Sunday I sleep late—right through church, not because of any nightmares or fear hangover, but just because I’m darn tired. I’ve been going to bed around midnight and getting up at 6:30 in the morning. I think I’ve racked up a little sleep deprivation.
Since I don’t have Sonu on Sundays, I resolve to just poke around at home and be lazy. I haven’t really taken a day “off” since I landed here. I’ve been running about and seeing everything and getting myself filled to bursting with new experiences.
Also, there have now been two spates of bombings in two days in two Indian cities. I wonder, on this third day, if Delhi is next. It is the capital. There are plenty of easy targets. I decide it’s best to steer clear of the crowded markets and auto-rickshaws, where it’s rumored that some of the bombs that went off in the other cities were planted.
After breakfast, I laze around in bed, watching the BBC World News until noon. Then I get up and read one of the plays Scott sent me, The Laramie Project. It’s good, but depressing: the story of the town where Matthew Shephard was killed.
I decide to check out what’s on the Hallmark channel, not because I would ever do this at home, but because it’s one of the only English language tv channels I get here. Hallmark and BBC World News. I get the Disney Channel, but it’s dubbed into Hindi, which is always amusing for about three seconds, then gets old.
We Were the Mulvaneys is on. I know it as a novel by Joyce Carol Oates, one that I’ve never read, so I figure I’ll watch. It might be good. And it’s okay, but depressing. It’s about this picture perfect family that totally falls apart. “Mom always said it’s nature’s way to scatter,” the narrator remarks.
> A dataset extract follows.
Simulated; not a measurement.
{"formula": "Ni7Pt4", "space_group": "P-1", "property": "band gap", "method": {"name": "HSE06, without phonons or spin–orbit coupling", "program": "dft", "known_error": "In our tests HSE06 closed several narrow gaps, of up to 0.3 eV, and an optical one of 0.75 eV. A zero can also be false where the real crystal has a lower symmetry."}, "notes": ["The remaining notes are on the crystal's structure and ground state.", "r²SCAN can give a metal moments that are too large, or that the real one lacks, and can choose the wrong order."], "structure": {"cell": {"a": 4.467, "b": 4.56, "c": 6.928, "alpha": 96.35, "beta": 89.9, "gamma": 99.5}, "sites": [["Ni", "1a", 0, 0, 0], ["Ni", "2i", 0.2709, 0.6313, 0.5441], ["Ni", "2i", 0.359, 0.1802, 0.7305], ["Ni", "2i", 0.4525, 0.7364, 0.9121], ["Pt", "2i", 0.0956, 0.5457, 0.1808], ["Pt", "2i", 0.1988, 0.0954, 0.364]], "relaxed_in": "r²SCAN", "starting_structure": "a calculated one from the Alexandria database"}, "values": {"band_gap_eV": 0.0}, "ground_state": {"method": "r²SCAN", "program": "dft", "energy_above_hull_meV_per_atom": 31, "band_gap_eV": 0.0, "band_gap_with_spin_orbit_eV": 0.0, "magnetic_order": "ferromagnetic"}, "notes_on_the_results": {"notes": ["Neither spin has a gap at the Fermi level in HSE06."]}, "run_times": {"this_property": ["HSE06 single point with band energies (11 atoms, 108 k-points, bands at 15 k-points, spin-polarised): 62 min on 16 vCPUs (AMD EPYC).", "HSE06 single point, with its SCF unconverged, 2 runs (11 atoms, 108 k-points, spin-polarised): 4.6 to 4.9 min each on 16 vCPUs (AMD EPYC).", "Together these used 19 vCPU-hours."]}}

Between the play and the movie and feeling a bit stuck inside my guest house and alone, I am utterly depressed. The first three weeks went so fast, but this day alone is an eternity. I tell myself to buck up, but on top of everything else, my leg hurts. That scratch is really bad.
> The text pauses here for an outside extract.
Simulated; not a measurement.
{"formula": "LiBa4Ga5Se12", "space_group": "P-42_1c", "property": "the gap and the moments in a hybrid functional", "method": {"name": "a hybrid functional, starting from the crystal as relaxed in r²SCAN+rVV10", "program": "dft", "settings": {"hybrid": "B3LYP"}, "run_in": "B3LYP", "as_run": ["The DFT code calculated the crystal as relaxed in r²SCAN+rVV10, with no atom moved, in B3LYP, which has 20% exact exchange at every range, with parameters fitted to molecules."], "in_general": "Bands and any moments are made self-consistent in the hybrid from the ground state's magnetic order, with atoms held and without spin–orbit coupling. The less a crystal screens, the more exact exchange it needs. In our tests against 125 nonmagnetic solids' measured gaps, HSE06 was mostly nearer where PBE0 gave under 5 eV, which averaged 0.5 too wide. PBE0 was nearer above. Beyond 6.5 eV both fell short. The DFT code gives the levels and the moments, and our own scripts find the band edges among them."}, "notes": ["The DFT code calculated the crystal as relaxed in r²SCAN+rVV10, with no atom moved, in B3LYP, which has 20% exact exchange at every range, with parameters fitted to molecules."], "structure": {"cell": {"a": 13.612, "c": 6.525}, "sites": [["Li", "2a", 0, 0, 0], ["Ba", "8e", 0.0209, 0.3062, 0.0498], ["Ga", "2b", 0, 0, 0.5], ["Ga", "8e", 0.1431, 0.7557, 0.5527], ["Se", "8e", 0.0136, 0.6418, 0.5485], ["Se", "8e", 0.095, 0.9032, 0.7355], ["Se", "8e", 0.197, 0.7938, 0.2099]], "relaxed_in": "r²SCAN+rVV10", "starting_structure": "a measured one from the Crystallography Open Database"}, "values": {"band_gap_by_B3LYP_in_eV": 3.23}, "notes_on_the_results": {"notes": ["Band gap (B3LYP): 3.23 eV, direct, at Γ. r²SCAN+rVV10's own gap is 2.43 eV, and direct."]}, "run_times": {"this_calculation": ["B3LYP single point with band energies (44 atoms, 4 k-points, bands at 6 k-points): 2.8 min on 32 vCPUs (AMD EPYC)."]}}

As though he had ESP and could tell I was about to fall into a pit of despair, Scott rings up my computer via Skype. We talk for a while. I tell him I read the play. Thanks for sending it. I whine to him about my leg. He wonders if it’s not a scratch at all but a bite. I try to take a closer gander at it, which is difficult. Darn if he’s not right. There’s a circular lump on part of it. If it’s a bite, that would also explain why I didn’t remember scratching myself. But it’s no mosquito bite. It’s nasty. Scott wants me to ask the people at the guest house about it, but they speak so little English I doubt they’ll be of much help. Plus it’s getting a little late here. I tell him I’ll ask Sonu or someone at work tomorrow. He guesses that’s okay.
He’s going to go mow the lawn.
Okay, I say, but start to cry. I’m not so good with being alone, despite all my discoveries at the Lotus Temple. I miss him terribly. His smile. His warmth. His caring.
If he were here, he’d be nursing my wound and I could be the baby I want to be about the whole thing. But it’s no big deal. It’s good that I can’t be a baby. It’s good that I have to figure this one out by myself. Just like the tv and the door lock and the microwave and my alarm clock. This is another exercise in patience with myself, in confidence in my ability to handle things. It will be okay. I will be okay.
And all this despair is about my needs anyway, not a wish for the well-being of anyone else. All this despair is selfish. If I can just stop thinking about my needs so much and focus on others, I’ll be closer to feeling love anyway. How is my poor husband who I abandoned on the other side of the planet. Did I even ask? Or was I too wrapped up in the fact that I spent the day alone? It was probably closer to the latter than the former. I need to practice this wishing for the well-being of others in times when I am feeling sorry for myself. My voice was right. I wasn’t ready for a more complex answer. I need to get the basics down first.